Versioned-hdf5 is built as a wrapper on top of h5py. The basic idea behind the
design is that versioned-hdf5 is a
[copy-on-write](https://en.wikipedia.org/wiki/Copy-on-write) system, inspired
by git as well as modern filesystems such as APFS and Btrfs. Copy-on-write is
a good fit whenever data should be completely immutable. In a copy-on-write
system, any modification to a piece of data produces a new copy of the data,
leaving the original intact. Any references to the original will continue to
point to it.

This is implemented using two key HDF5 primitives: chunks and virtual
datasets.

In HDF5, datasets are split into multiple chunks. Each chunk is of equal size,
which is configurable, although some chunks may not be completely full. A
chunk is the smallest part of a dataset that HDF5 operates on. Whenever a
subset of a dataset is to be read, the entire chunk containing that dataset is
read into memory. Picking an optimal chunk size is a nontrivial task, and
depends on things such as the size of your L1 cache and the typical shape of
your dataset. Furthermore, in versioned-hdf5 a chunk is the smallest amount of
data that is stored only once across versions if it has not changed. If the
chunk size is too small, it would affect performance, as operations would
require reading and writing more chunks, but if it is too large, it would make
the resulting versioned file unnecessarily large, as changing even a single
element of a chunk requires rewriting the entire chunk. Versioned-hdf5 does
not presently contain any logic for automatically picking a chunk size. The
[pytables
documentation](https://www.pytables.org/usersguide/optimization.html) has some
tips on picking an optimal chunk size.

[Virtual datasets](http://docs.h5py.org/en/stable/vds.html) are a special kind
of dataset that reference data from other datasets in a seamless way. The data
from each part of a virtual dataset comes from another dataset. HDF5 does this
seamlessly, so that a virtual dataset appears to be a normal dataset.

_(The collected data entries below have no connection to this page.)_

{"compound": "defect chalcopyrite CdAl2Te4", "space_group": "I-4, No. 82", "method": "r2SCAN+rVV10", "volume [Å³/atom]": 32}
{"compound": "2H-WSe2", "system": "(0001) surface", "method": "r2SCAN+rVV10", "surface energy [J/m2]": 0.2}
{"compound": "TmNb3O6", "space_group": "P6322, No. 182", "method": "r²SCAN", "remark": "4f moments left out", "net magnetic moment [μB/atom]": 0.0}
{"compound": "Hg2GaTe3I", "space_group": "Pmn21, No. 31", "method": "r2SCAN+rVV10", "formation energy [eV/atom]": -0.3}
{"compound": "Zn2Ti5O12", "space_group": "R-3", "method": "r2SCANh", "volume [Å³/atom]": 10}
{"compound": "W4Re3CN2", "space_group": "P-6m2, No. 187", "method": "r²SCAN", "formation energy [eV/atom]": -0.1}
{"compound": "CsNaSb", "space_group": "C2/m, No. 12", "method": "HSE", "computed band gap [eV]": 0.3}
{"compound": "chalcopyrite BeSiN2", "method": "r²SCAN", "hydrostatic piezoelectric coefficient [pC/N]": 0.0, "largest piezoelectric shear coefficient [pC/N]": 0.4, "largest coupling of a shear thickness vibration [%]": 0.1, "sensing figure of a clamped film [GV/m]": 1.4}
{"compound": "Zr(CN2)2", "space_group": "Pbcn, No. 60", "method": "DD-r2SCANH with spin-orbit coupling", "excess of the least direct gap over the band gap by DD-r2SCANH [eV]": 0.09}
{"compound": "Mo2Tc", "space_group": "P-3m1, No. 164", "system": "(0001) surface", "method": "r2SCAN+rVV10", "surface energy [J/m2]": 3.3}
{"compound": "Pr2O2Se", "space_group": "P-3m1, No. 164", "method": "r2SCAN+rVV10", "bulk modulus [GPa]": 108}
{"compound": "LiMg11HgAu5Al6O24", "space_group": "P-1, No. 2", "method": "r2SCAN+rVV10", "density [g/cm³]": 6.82, "energy above competing phases [meV/atom]": 43}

Computed values

| Crystal | Symmetry | Case | Method | Maximum dynamically screened moment of a d shell in the paramagnetic state [μB] | Largest equal-time local magnetic moment of any d shell [μB] |
|---|---|---|---|---|---|
| Mn<sub>2</sub>Co<sub>3</sub>Si | Cmmm | +3% (001) biaxial strain | PBEsol+DMFT | 3.464 | 3.641 |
First-principles data

Q: What does r²SCANh give for hexagonal CsCuSe (P6₃/mmc)?
A: The calculated smallest direct gap is 1.340 eV.

Q: What does r2SCAN give for hexagonal SrPdO₃ (P6₃/mmc)?
A: The calculated smallest direct gap is 2.009 eV.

The basic design of versioned-hdf5 is this: whenever a dataset is created for
the first time (the first version containing the dataset), it is split into
chunks. The data in each chunk is hashed and stored in a hash table. The
unique chunks are then appended into to a `raw_data` dataset corresponding to
the dataset. Finally, a virtual dataset is made that references the
corresponding chunks in the raw dataset to recreate the original dataset. When
later versions modify this dataset, each modified chunk is appended to the raw
dataset, and a new virtual dataset is created pointing to corresponding
chunks.

For example, say we start with the first version, `version_1`, and create a
dataset `my_dataset` with `n` chunks. The dataset chunks will be written into the
raw dataset, and the final virtual dataset will point to those chunks.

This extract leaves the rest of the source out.